Evidence before CMB

Or is there observational and gathered data from the time prior to the CMB to validate that something was actually taking place prior to 380,000 years?

The CMB itself contains information of what happened before the photons decoupled. The modeling before those 380.000 years depends on the CMB data.

Its high homogeneity ( 10^-5 fit to black body radiation curve) forced the current Big Bang model, because thermodynamics cannot be used to explain it, due to the light cone differences of various regions of the universe then. Thus the inflation model was incorporated in the standard Big Bang model, by introducing at the place of the singularity an effective quantization of gravity which homogenized the available energies leaving seeds that would later develop into the small CMB inhomogeneities, and the clusters of galaxies etc.
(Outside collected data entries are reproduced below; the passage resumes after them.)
Simulation summary

HSE12s run on intermetallic Sr3Cu2AgZn3 (space group P-62c) (remark: doubtful: it includes the strain energy of another functional's geometry) finished: energy of mixing from SrAgZn and SrCuZn in the P-62m structure = 0.662 meV/atom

Computed values

With r2SCAN, we obtain for NaCaCrVO4 (space group P2/m) a mass per unit volume of 4.41 g/cc, an energy above the convex hull of competing phases of 53 meV per atom and a cohesion energy of 5.32 eV per atom.

Calculations on Y2MgO4 (space group P-3m1) with r2SCAN yield a mass per unit volume of 4.89 g/cc, an energy above the convex hull of competing phases of 70 meV per atom and a cohesion energy of 6.59 eV per atom.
compound	symmetry	method	r2SCAN-calculated ε$_{inf}$	observed
Na2CdBr4	Cmmm	r2SCAN	3.07	-
ZnBeS2	I-42d	r2SCAN	5.24	-
GaCsTe$_2$	I4/mcm, no. 140	r2SCAN	6.05	-
Zn$_2$MgO$_3$	Immm, no. 71	r2SCAN	4.10	-
BaGeO$_7$Te$_2$	Ama2, no. 40	r2SCAN	4.45	-
Cd$_2$MgGeTe$_2$Se$_2$	P3m1, no. 156	r2SCAN	10.11	-
LaKP$_2$Se$_6$	P2$_1$/c, no. 14	r2SCAN	6.08	-
(C2H6)(CH4)(HCl)2(PBrF2)	P1	r2SCAN	2.23	-
GaAcN$_2$	P3$_1$21, no. 152	r2SCAN	6.54	-
Rb$_2$GeCl$_6$	Fm-3m, no. 225	r2SCAN	2.91	-
AlB4P4N	R3m	r2SCAN	7.91	-
Na2S3	C2/c	r2SCAN	4.16	-
zinc cyanamide	R-3m, no. 166	r2SCAN	4.49	-
Zn$_2$Ba$_2$BrF$_7$	P2$_1$/m, no. 11	r2SCAN	2.68	-
RbBaSnNbO6	F-43m	r2SCAN	4.60	-
Ga$_2$InN$_3$	Cc, no. 9	r2SCAN	6.31	Ga2InN3 (alloy, P63mc): electronic permittivity 5.48 (film, NIR-UV spectroscopic ellipsometry)
GeSiAs2	R3m	r2SCAN	10.24	-
Sc$_2$LuNdO$_6$	P2$_1$/m, no. 11	r2SCAN	4.46	-
AlSrH$_5$	P2$_1$2$_1$2$_1$, no. 19	r2SCAN	4.17	-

First-principles data

According to r2SCAN, Cs3Li2Cl5 in Imm2 has a mean atomic volume of 29 A^3/atom. At the PBEsol level, hafnon (hafnium orthosilicate) ((001) in-plane biaxial strain of +3%) shows a strain energy of 21.99 meV atom⁻¹ and an avg. in-plane stress (+ = tension) of 10.16 GPa. At the PBEsol level, BeMg3S4 in P-43m shows a conduction-band effective mass of 0.27 m0. According to r2SCAN, tetragonal CaRhGeSi$_{2}$ in No. 107 has a ρλ product along [001] of 16.58 10⁻¹⁶ Ω m². According to HSE06, trigonal Ga$_{2}$AlBSb$_{4}$ in No. 156 ((0001) in-plane biaxial strain of +1%) has a mean atomic volume of 27 A^3/atom. At the LAK level, Pt4Sn in I4/m shows an E$_{f}$ of -0.2 eV atom⁻¹. At the mBEEF level, monoclinic ordered Mg$_{0.75}$Zn$_{0.25}$O in No. 6 shows an E$_{f}$ of -2.6 eV atom⁻¹. According to HSE06, PbCd3S2Te2 in P3m1 (on the lattice of HgCd3S2Te2) has a computed bandgap energy of 1.2 eV. At the PBEsol level, monoclinic CsGaSe$_{2}$ in No. 15 (remark: doubtful) shows a conduction-band effective mass of 0.62 m0. When NbIr3 (Pm-3m) is measured, the volume is 14.75 Å³/atom (diffraction). At the HISS level, Cu3Au-type NbIr$_{3}$ shows a mean atomic volume of 14 A^3/atom. According to r2SCAN, monoclinic MgAgAl$_{4}$ in No. 12 ((001) in-plane biaxial strain of +0.8%) has a unit-cell edge length a of 5.027 Å, a unit-cell parameter b of 8.747 Å, a c-axis length of 4.999 Å, a mass per unit volume of 3.858 g cm⁻³, a mean nearest-neighbor separation of 2.850 Å and a shortest bond length from Al to its first coordination sphere of 2.836 Å. At the PET-OMat-S (machine-learned potential) level, orthorhombic Cd$_{5}$Hg$_{2}$S$_{6}$Se in No. 44 (+2% [100] uniaxial strain, lateral dimensions fixed) shows a lowest zone-centre optic mode frequency (negative when imaginary) of 24.08 cm-1.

This is the inflation period.

enter image description here

In between the inflation period and the CMB decoupling an extended standard model of particle physics is used to describe the process of hadronization etc.

The hope is that when gravitational waves can be scanned as was attempted with the BICEP2 experiment, one will be able to probe and verify this model, or change it.
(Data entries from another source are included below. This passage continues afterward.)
Computed values

We ran HSEsol on Pb$_5$STe$_4$ in I4/mmm (pressure: 4.5 GPa) and found that its calculated direct band gap is 0.337 eV.

When Ge$_3$S$_2$Se$_2$Sn in Pm (biaxial ε$_∥$ = -1.5%, (001) plane) is calculated with HSE06@PBE, the calculated band gap is 0.91 eV.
{"formula": "α-aluminium oxide", "case": "copper interstitial defect, charge +3, spin 1, about S6 symmetry, nucleus: Al with 6 O at 1.81 to 2.12 Å, 3.73 Å from the atom with the most spin, mean of 6 alike", "xc": "HSE06 hybrid DFT", "remark": "the isotropic part lacks core polarization", "²⁷Al isotropic hyperfine coupling constant [MHz]": -0.26, "axial part b of the aluminum-27 hyperfine interaction (A∥ = A_iso + 2b) [MHz]": 0.56}
{"formula": "2H-aluminum nitride", "case": "nitrogen-site chlorine, charge +1, spin 1/2, about Cs symmetry, nucleus: Al with 4 N at 1.87 to 1.90 Å, 3.32 Å from the atom with the most spin", "xc": "DD-PBE0 on HSE06 geometries", "remark": "the isotropic part lacks core polarization", "²⁷Al isotropic hyperfine coupling constant [MHz]": 41.7, "axial part b of the aluminum-27 hyperfine interaction (A∥ = A_iso + 2b) [MHz]": 1.54}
At the DFT-r2SCAN level, NiAs-type TiSb (P63/mmc) shows a sum of the 0 K compliance matrix elements S11 and S12 of 10.7 1/TPa, a 0 K compliance matrix element S13 of -6.55 1/TPa and a 0 K compliance matrix element S33 of 15.9 1/TPa.

According to DFT-r2SCAN, CaC2O2N2 (R3c) has a sum of the 0 K compliance matrix elements S11 and S12 of 4.63 1/TPa, a 0 K compliance matrix element S13 of -1.72 1/TPa and a 0 K compliance matrix element S33 of 14.0 1/TPa.

According to DFT-r2SCAN, stannite Cu2GeHgS4 (I-42m, No. 121) has a sum of the 0 K compliance matrix elements S11 and S12 of 12.1 1/TPa, a 0 K compliance matrix element S13 of -8.03 1/TPa and a 0 K compliance matrix element S33 of 21.3 1/TPa.

According to DFT-r2SCAN, hexagonal AgSb3Zr5 (P6_3/mcm, No. 193) has a sum of the 0 K compliance matrix elements S11 and S12 of 3.74 1/TPa, a 0 K compliance matrix element S13 of -0.97 1/TPa and a 0 K compliance matrix element S33 of 4.78 1/TPa.

According to DFT-r2SCAN, tetragonal Ag2AlBSe4 (I-4, No. 82) has a sum of the 0 K compliance matrix elements S11 and S12 of 15.6 1/TPa, a 0 K compliance matrix element S13 of -11.4 1/TPa and a 0 K compliance matrix element S33 of 29.5 1/TPa.

According to DFT-r2SCAN, 3R-AgO2Rh has a sum of the 0 K compliance matrix elements S11 and S12 of 4.18 1/TPa, a 0 K compliance matrix element S13 of -1.52 1/TPa and a 0 K compliance matrix element S33 of 4.14 1/TPa.

According to DFT-r2SCAN, La3Pt4Zn4 (Immm) has a 0 K compliance matrix element S11 of 15.0 1/TPa, a 0 K compliance matrix element S22 of 19.5 1/TPa, a 0 K compliance matrix element S33 of 9.12 1/TPa, a 0 K compliance matrix element S12 of -11.1 1/TPa, a 0 K compliance matrix element S13 of -1.86 1/TPa and a 0 K compliance matrix element S23 of -3.85 1/TPa.

According to DFT-r2SCAN, CGaTi2 MAX phase (P6_3/mmc, No. 194) has a sum of the 0 K compliance matrix elements S11 and S12 of 2.78 1/TPa, a 0 K compliance matrix element S13 of -0.65 1/TPa and a 0 K compliance matrix element S33 of 3.83 1/TPa.

At the DFT-r2SCAN level, orthorhombic HfO4Zr (Cmmm, No. 65) shows a 0 K compliance matrix element S11 of 2.58 1/TPa, a 0 K compliance matrix element S22 of 2.62 1/TPa, a 0 K compliance matrix element S33 of 2.67 1/TPa, a 0 K compliance matrix element S12 of 0.17 1/TPa, a 0 K compliance matrix element S13 of -0.88 1/TPa and a 0 K compliance matrix element S23 of -0.87 1/TPa.

At the DFT-r2SCAN level, rhombohedral Al4As4SeZn (R3m, No. 160) shows a sum of the 0 K compliance matrix elements S11 and S12 of 6.17 1/TPa, a 0 K compliance matrix element S13 of -1.54 1/TPa and a 0 K compliance matrix element S33 of 7.68 1/TPa.

According to DFT-r2SCAN, SrIr2P2 (P3221) has a sum of the 0 K compliance matrix elements S11 and S12 of 4.18 1/TPa, a 0 K compliance matrix element S13 of -1.61 1/TPa and a 0 K compliance matrix element S33 of 5.22 1/TPa.

At the DFT-r2SCAN level, Co2Al5 (P63/mmc) shows a sum of the 0 K compliance matrix elements S11 and S12 of 3.37 1/TPa, a 0 K compliance matrix element S13 of -0.84 1/TPa and a 0 K compliance matrix element S33 of 4.01 1/TPa.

{"compound": "MgSc2Hf", "space_group": "P4/mmm", "system": "(110)-oriented surface, 11.3 Å thick", "method": "WC", "remark": "doubtful: it includes the strain energy of another functional's geometry", "surface energy γ [J/m²]": 1.43}
{"compound": "Co5GaAl4", "space_group": "P4/mmm", "system": "(110) surface, 4.0 Å film", "method": "DFT-PBEsol", "surface energy γ [J/m²]": 2.39}
{"compound": "Cs2PbCl6", "space_group": "P-3m1", "system": "(10-10)-oriented surface, 18.9 Å thick", "method": "DFT-r2SCAN", "surface energy γ [J/m²]": 0.13}
{"compound": "Ni5Al3", "space_group": "Pbam", "system": "(100)-oriented surface, 12.4 Å thick", "method": "MACE-MPA-0 (machine-learned potential)", "surface energy γ [J/m²]": 2.26}
{"compound": "MgSnFeF6", "space_group": "C2", "system": "(100)-oriented surface, 7.9 Å thick", "method": "HSE12s", "remark": "doubtful: it includes the strain energy of another functional's geometry", "surface energy γ [J/m²]": 0.35}
{"compound": "Sr3Al2Ge2", "space_group": "Immm", "system": "(010)-oriented surface, 7.2 Å thick", "method": "DFT-PBEsol", "surface energy γ [J/m²]": 0.90}
{"compound": "InGaAs2", "space_group": "Pmc21", "system": "(010)-oriented surface, 14.4 Å thick", "method": "MACE-MPA-0 (machine-learned potential)", "surface energy γ [J/m²]": 0.47}
{"compound": "Mg2Y3Sc", "space_group": "P4/mmm", "system": "(101)-oriented surface, 7.0 Å thick", "method": "MACE-MPA-0 (machine-learned potential)", "remark": "doubtful: the cells may differ in a second way, such as a distortion that only some of them made, so their differences needn't come from the stated change", "surface energy γ [J/m²]": 0.90}
{"compound": "RhIn4", "space_group": "P4/mmm", "system": "(001) surface, 17.9 Å film", "method": "WC", "remark": "doubtful: it includes the strain energy of another functional's geometry", "surface energy γ [J/m²]": 0.64}
{"compound": "Rb2Cd2SSe2", "space_group": "C2/m", "system": "(110)-oriented surface, 8.1 Å thick", "method": "PET-OMAD-S+D3(BJ) (machine-learned potential)", "surface energy γ [J/m²]": 0.50}
{"compound": "Ca3LaGe2", "space_group": "Pmc21", "system": "(110)-oriented surface, 12.7 Å thick", "method": "DFT-PBEsol", "surface energy γ [J/m²]": 0.95}
{"compound": "Mg5Zn4", "space_group": "I4/mmm", "system": "(100)-oriented surface, 8.7 Å thick", "method": "PET-MAD-S 1.6 (machine-learned potential)", "surface energy γ [J/m²]": 0.78}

One of the main planks of evidence supporting the big bang model is the concordance of the inferred primordial abundances of helium and deuterium with the model predictions.

This primordial nucleosynthesis took place between about a second and a few minutes after the big bang. In the standard model, the primordial He and D abundances can be explained by a single parameter - the baryon to photon ratio. The same baryon to photon ratio can be independently measured from the CMB. All of the physics described by primordial nucleosynthesis requires that the universe was much hotter and denser than it was at the time of the formation of the CMB. Otherwise no nuclei would form and all the neutrons in the universe would have decayed to protons. That these abundances can be simultaneously predicted withing the same temperature-time relationship and the same baryon-photon ratio as given by the CMB is a triumph for the big-bang model.

A point of controversy is the primordial lithium abundance, which may be out of kilter by a factor of two. This may be a genuine problem, requiring alterations to the BB model, or it may be a lack of understanding of the physics of old stars in which the primordial Li abundance is estimated (see Discrepancy problem in lithium? ).